Escalating repetition forms are not solely found in consecutive verses but also within the same verse. Take, for instance, the excerpt from the poem “Signs of the Fruit” from the same collection, “Summer, harvest time / bales of light, eyes of bales”.

At other times, alliteration is called upon to play the same role, thus creating an audio and semantic game: “This poem / my poem / poem of mine / my very own poem / so very own / this poem is mine”, (excerpt from the poem “Timelessness” from the same collection).

At this point we should also recall the lines “I’m growing old, so old” from the poem “Inexpectations”, which bring to mind the verse by Cavafy from “The City”: “You'll wander still in the same streets [...] in these same houses you'll turn grey”.

Dimoula builds her poems without leaving any loose threads. Each verse underpins the next. There is nothing superfluous at all. Each and every verse helps us reach the top. As we exit the poem, we become aware of where these stairwells of words have taken us. Within the verse, the words do not create any centrifugal tensions. The explosion takes place wholly and exclusively within the poem itself. To corroborate this we could mention several of Dimoula’s poems, for instance “Wear and Tear” from the Erebus collection and particularly the verses: “A verse so strong and unsurpassed. / Pity it couldn’t be the last.”

The more Dimoula moves towards maturity, the more the poems begin by stating clearly their intentions and material. They are structured to reveal to us another facet, bit by bit. In the same poem there are obvious and implicit verses that act as frames and underpinnings by introducing the remaining concepts that are necessary for the poetic climax. This technique safeguards her poetry from the monotony that would ensue from the repeated use of the same words, from the meaninglessness or vagueness, since Dimoula dares create poetry out of abstract concepts.

*TASK DETAILS*.
According to the excerpt on Dimoula's poetry, which collection does the poem "Wear and Tear" come from?

*DATA SECTION*.
10.582, -8.628], [-0.136, 10.445, -8.731], [-4.101, 6.277, -8.577], [0.046, 1.905, -8.407], [-4.0, 4.17, -7.235], [-4.128, 8.398, -7.256], [-0.096, -0.049, -6.994], [0.075, 4.184, -7.342], [-0.086, 8.27, -7.432], [-6.169, 4.145, -5.916], [-6.211, 8.336, -5.927], [1.917, 8.298, -5.891], [-1.972, 4.157, -5.915], [-2.058, 8.313, -5.931], [-2.078, 10.389, -4.298], [-6.233, 6.233, -4.298], [2.078, 6.233, -4.298], [-2.078, 2.078, -4.298], [-2.078, 6.233, -4.298], [-4.156, 2.078, -2.695], [-4.156, 6.233, -2.695], [-4.156, 10.389, -2.695], [0.0, 2.078, -2.695], [0.0, 6.233, -2.695], [-4.156, 4.156, -1.348], [-4.156, 8.311, -1.348], [0.0, 0.0, -1.348], [0.0, 4.156, -1.348], [0.0, 8.311, -1.348], [-6.233, 4.156, 0.0], [-6.233, 8.311, 0.0], [2.078, 8.311, 0.0], [-2.078, 4.156, 0.0], [-2.078, 8.311, 0.0], [-2.078, 10.389, 1.603], [-6.233, 6.233, 1.603], [2.078, 6.233, 1.603], [-2.078, 2.078, 1.603], [-2.078, 6.233, 1.603], [-4.156, 2.078, 3.206], [-4.156, 6.233, 3.206], [-4.156, 10.389, 3.206], [0.0, 2.078, 3.206], [0.0, 6.233, 3.206], [-4.156, 4.156, 4.554], [-4.156, 8.311, 4.554], [0.0, 0.0, 4.554], [0.0, 4.156, 4.554], [0.0, 8.311, 4.554], [-6.229, 4.072, 5.891], [-6.24, 8.344, 5.837], [2.07, 8.324, 5.927], [-2.076, 4.195, 5.934], [-2.071, 8.243, 5.957], [-6.13, 6.228, 7.331], [2.034, 6.21, 7.494], [-2.048, 2.117, 7.521], [-2.081, 10.318, 7.555], [-2.039, 6.197, 7.672], [0.18, 2.165, 8.963], [-4.125, 2.154, 9.11], [-4.234, 10.331, 9.115], [-4.246, 6.509, 9.105], [0.045, 6.043, 9.341], [-8.283, 4.199, 10.14], [0.342, 8.316, 10.231], [-4.759, 8.455, 10.664], [0.643, 3.898, 10.701], [-5.125, 5.838, 11.257], [-1.775, 1.104, 11.441], [-6.461, 3.525, 11.709], [-4.119, 2.512, 11.719], [-1.466, 8.486, 11.913], [-2.894, 4.848, 12.327], [1.981, 6.413, 12.446], [-0.535, 5.969, 12.583], [-6.198, 8.038, 12.977], [-3.375, 7.259, 13.092], [-1.286, 2.957, 13.149], [3.868, 7.971, 13.245], [0.847, 8.605, 13.267], [0.86, 1.817, 13.456], [-5.315, 4.812, 13.702], [-1.929, 10.279, 13.761], [-4.341, 9.524, 14.556], [-3.682, 2.714, 14.639], [-1.12, 7.606, 14.926], [-2.564, 5.262, 14.974], [1.543, 6.697, 15.035], [0.063, 4.448, 15.102], [-1.537, 0.816, 15.544], [-4.802, 6.699, 15.602], [-7.388, 6.001, 16.08], [-3.782, 11.251, 16.652], [-5.066, 3.893, 16.692], [2.322, 4.737, 16.743], [-1.918, 3.298, 16.714], [-0.006, 9.219, 16.897], [-2.838, 8.354, 16.921], [-0.518, 6.206, 17.396], [-3.056, 5.556, 17.835], [1.903, 7.205, 17.87], [0.333, 3.608, 18.301], [-1.204, 1.347, 18.42], [-5.37, 6.905, 18.456], [-6.918, 4.624, 18.569], [-3.526, 2.672, 18.936], [-4.325, 9.367, 18.974], [-1.88, 10.29, 19.45], [-2.436, 7.274, 19.89], [0.45, 8.204, 19.99], [-4.633, 4.934, 20.078], [3.558, 7.67, 20.119], [1.387, 5.295, 20.155], [-1.532, 4.355, 20.148], [0.829, 2.281, 20.876]]}, "structure_relaxed_in_r2scan": {"lattice_angstrom": [[4.156, 8.311, 0.0], [-8.311, 4.156, 0.0], [0.589, 2.322, 36.797]], "species": ["Sn", "Sn", "Sn", "Ti", "Ti", "Sn", "Sn", "Sn", "Ti", "Ti", "Ti", "Ti", "As", "Ti", "Ti", "Ti", "Ti", "As", "As", "As", "Ti", "As", "In", "In", "In", "In", "In", "As", "Ti", "As", "As", "As", "As", "Al", "Al", "Al", "Al", "Al", "As", "As", "As", "As", "As", "In", "In", "In", "In", "In", "As", "As", "As", "As", "As", "Al", "Al", "Al", "Al", "Al", "As", "As", "As", "As", "As", "In", "In", "In", "In", "In", "As", "As", "As", "As", "As", "Al", "Al", "Al", "Al", "Al", "As", "As", "As", "As", "As", "In", "In", "In", "In", "In", "As", "As", "As", "As", "As", "Al", "Al", "Al", "Al", "Al", "As", "As", "Ti", "As", "As", "As", "Ti", "Ti", "Ti", "Ti", "Ti", "Ti", "As", "Ti", "Ti", "Sn", "Sn", "Sn", "Ti", "Ti", "Sn", "Sn", "Sn", "Ti", "Ti", "Ti", "Ti", "Ti", "Ti", "Ti", "Ti", "Sn", "Sn", "Sn", "Ti", "Ti", "Sn", "Sn", "Sn", "Ti", "Ti", "Ti", "Ti", "Ti", "Ti", "Ti", "Ti"], "cartesian_positions_angstrom": [[1.825, 7.58, -15.506], [-5.628, 5.09, -15.469], [-3.072, 9.817, -15.167], [-0.505, 8.861, -15.059], [-4.525, 7.515, -15.068], [-1.974, 6.462, -14.854], [-3.572, 3.117, -14.576], [1.374, 4.649, -14.586], [-1.066, 3.82, -14.374], [-5.064, 10.283, -13.25], [-1.939, 1.103, -13.385], [-1.786, 11.264, -13.195], [-3.965, 12.423, -13.086], [0.238, 6.877, -13.216], [-6.852, 6.208, -13.17], [-3.949, 5.538, -13.045], [-2.505, 8.277, -12.766], [-0.165, 9.262, -12.481], [-4.977, 7.843, -12.464], [-0.844, 3.049, -11.983], [1.007, 4.677, -11.752], [-5.366, 4.555, -11.238], [2.153, 6.986, -10.51], [-2.191, 6.633, -10.49], [-2.378, 9.816, -10.486], [-2.064, 1.481, -10.094], [-6.296, 7.049, -9.93], [-0.027, 6.189, -8.87], [-6.275, 4.183, -8.949], [-4.164, 10.55, -8.614], [-0.15, 10.457, -8.724], [-4.119, 6.233, -8.546], [0.021, 1.927, -8.413], [-4.02, 4.133, -7.208], [-4.148, 8.368, -7.247], [-0.078, -0.051, -7.005], [0.052, 4.195, -7.345], [-0.091, 8.286, -7.424], [-6.17, 4.151, -5.898], [-6.23, 8.335, -5.917], [1.926, 8.301, -5.89], [-1.976, 4.154, -5.898], [-2.072, 8.315, -5.919], [-2.078, 10.389, -4.298], [-6.233, 6.233,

*RESULT OF THIS EXERCISE*.
The Erebus collection